Who’ll cover the state

Throw Marc Fisher’s Washington Post column atop the pile of columns from all over declaring that bloggers won’t replace newspapers. Careful that it doesn’t topple on you. I wish there were a pile of equal size making that argument about bloggers and papers, but I can’t find it. It’s a red herring in a barrel. But rather than one more time trying to shoot down another attempt to shoot down this nonexistent premise, let’s look at Fisher’s real challenge – how will state government be covered – and see whether there aren’t new answers, with or without bloggers. He writes:

In one hour in the Virginia House the other day, I watched debates on raising the cost of vanity license plates (the No’s won), letting employers pay workers with debit cards rather than paychecks (Yeses won), and making it a felony to hang a noose on someone’s property (approved). Hardly earth-shattering issues, but each has an impact on people’s lives. Yet none got any press; a couple of years ago, they would have.
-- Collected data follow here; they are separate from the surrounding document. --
crystal  symmetry  system  theory  remark  result
NbAg2  P6/mmm  +1.12% shear strain between [0001] and [1-100]  PBEsol+DMFT  -  largest paramagnetic-state d-shell local moment at long times 0.144 μB; largest unscreened (instantaneous) d-shell local moment 1.802 μB; effective mass enhancement 1.154
ReCo2Ge  Fm-3m  -  PBEsol+DMFT  -  largest paramagnetic-state d-shell local moment at long times 0.469 μB; largest unscreened (instantaneous) d-shell local moment 1.462 μB; effective mass enhancement 1.473
Hf3 O8 Ti1  Cmmm  -  PBEsol+DMFT  -  largest paramagnetic-state d-shell local moment at long times 0.000 μB; largest unscreened (instantaneous) d-shell local moment 1.137 μB
FeMg6Ge2  P-62m  -  PBEsol+DMFT  -  largest paramagnetic-state d-shell local moment at long times 1.378 μB; largest unscreened (instantaneous) d-shell local moment 1.946 μB; effective mass enhancement 3.167
CrPb  P21  -  PBEsol+DMFT  -  largest paramagnetic-state d-shell local moment at long times 4.449 μB; largest unscreened (instantaneous) d-shell local moment 4.519 μB
Co5Cu3  R-3m  +0.75% biaxial strain in the (0001) plane  PBEsol+DMFT  -  largest paramagnetic-state d-shell local moment at long times 1.077 μB; largest unscreened (instantaneous) d-shell local moment 1.662 μB; effective mass enhancement 2.654
As3 Mg2 Ni10 P1  C2  -  PBEsol+DMFT  -  largest paramagnetic-state d-shell local moment at long times 0.103 μB; largest unscreened (instantaneous) d-shell local moment 0.993 μB; effective mass enhancement 1.365
Br2 Cl1 Ti1  Amm2  lattice parameters set to ZrBr2Cl values  PBEsol+DMFT  -  largest paramagnetic-state d-shell local moment at long times 0.794 μB; largest unscreened (instantaneous) d-shell local moment 1.486 μB
B2 ruthenium aluminide  Pm-3m  -  PBEsol+DMFT  -  largest paramagnetic-state d-shell local moment at long times 0.136 μB; largest unscreened (instantaneous) d-shell local moment 1.406 μB; effective mass enhancement 1.202
Co2 Ni3 Pd2  Imm2  -  PBEsol+DMFT  -  largest paramagnetic-state d-shell local moment at long times 1.609 μB; largest unscreened (instantaneous) d-shell local moment 1.876 μB; effective mass enhancement 3.950
Cr1 Fe1 Pt2  Pmm2  -  PBEsol+DMFT  not the ground state  largest paramagnetic-state d-shell local moment at long times 2.076 μB; largest unscreened (instantaneous) d-shell local moment 2.533 μB
Co3 Ge3 Pd2  P3m1  -  PBEsol+DMFT  -  largest paramagnetic-state d-shell local moment at long times 0.685 μB; largest unscreened (instantaneous) d-shell local moment 1.550 μB; effective mass enhancement 1.998
Al5 Cu1 Mn2  Amm2  -  PBEsol+DMFT  -  largest paramagnetic-state d-shell local moment at long times 2.257 μB; largest unscreened (instantaneous) d-shell local moment 2.719 μB
Cr3 Ge2 V3  R32  -  PBEsol+DMFT  -  largest paramagnetic-state d-shell local moment at long times 0.171 μB; largest unscreened (instantaneous) d-shell local moment 1.972 μB; effective mass enhancement 1.265
Cr1 Mn1 O8 Sb2  Cmmm  -  PBEsol+DMFT  -  largest paramagnetic-state d-shell local moment at long times 3.880 μB; largest unscreened (instantaneous) d-shell local moment 3.953 μB
Nb2 Sb4 Si4 Ta1 V1  I4mm  -  PBEsol+DMFT  -  largest paramagnetic-state d-shell local moment at long times 0.150 μB; largest unscreened (instantaneous) d-shell local moment 1.851 μB; effective mass enhancement 1.124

OK, start here: I’d recommend that Fisher should have headed across town to the Sunlight Foundation’s Transparency Camp. I think transparency as a default for governments at every level is the first answer: every piece of legislation online and every debate and committee meeting recorded and shared. That alone won’t yield reporting but it would enable journalists and citizens anywhere in a state to monitor bills and topics and share what’s notable.

Then the services of one or more reporters or bloggers should be shared by every publication in the state. A capitol bureau is hardly a differentiating feature for a paper. We’re headed this way with, for example, the consortia of Ohio and New York/New Jersey papers now sharing their content statewide. So imagine if a journalist’s coverage appeared in every paper and on every site of news organizations in the state with a share of revenue for advertising on it to the reporter. That might – just might – cover the cost. We’ll see. At the Norg unconference in Philadelphia three years ago, thee was discussion about this structure with a blogger who was covering Harrisburg.

Next, local reporters and bloggers can do a better job covering the activities of their representatives. I’d like to start by seeing the voting record of my state reps; it’d be easy to set up RSS feeds for every district that local bloggers could include and discuss.

Covering legislatures is the easier part of this. Covering executive-branch bureacrats is harder but I think that coverage will shift from the geographically based – that is, by people in the state capital – over to topically based – that is, a local green reporter or blog watching the state’s environmental actions.

I don’t have a buttoned-up plan to replace the coverage of newspaper statehouse bureaus. But it’s already true that they are shrinking and so rather than just complaining about that – and pointing out for the Nth time that bloggers won’t replace their headcount – we need to look at how the functions of covering state government can be fulfilled in new ways.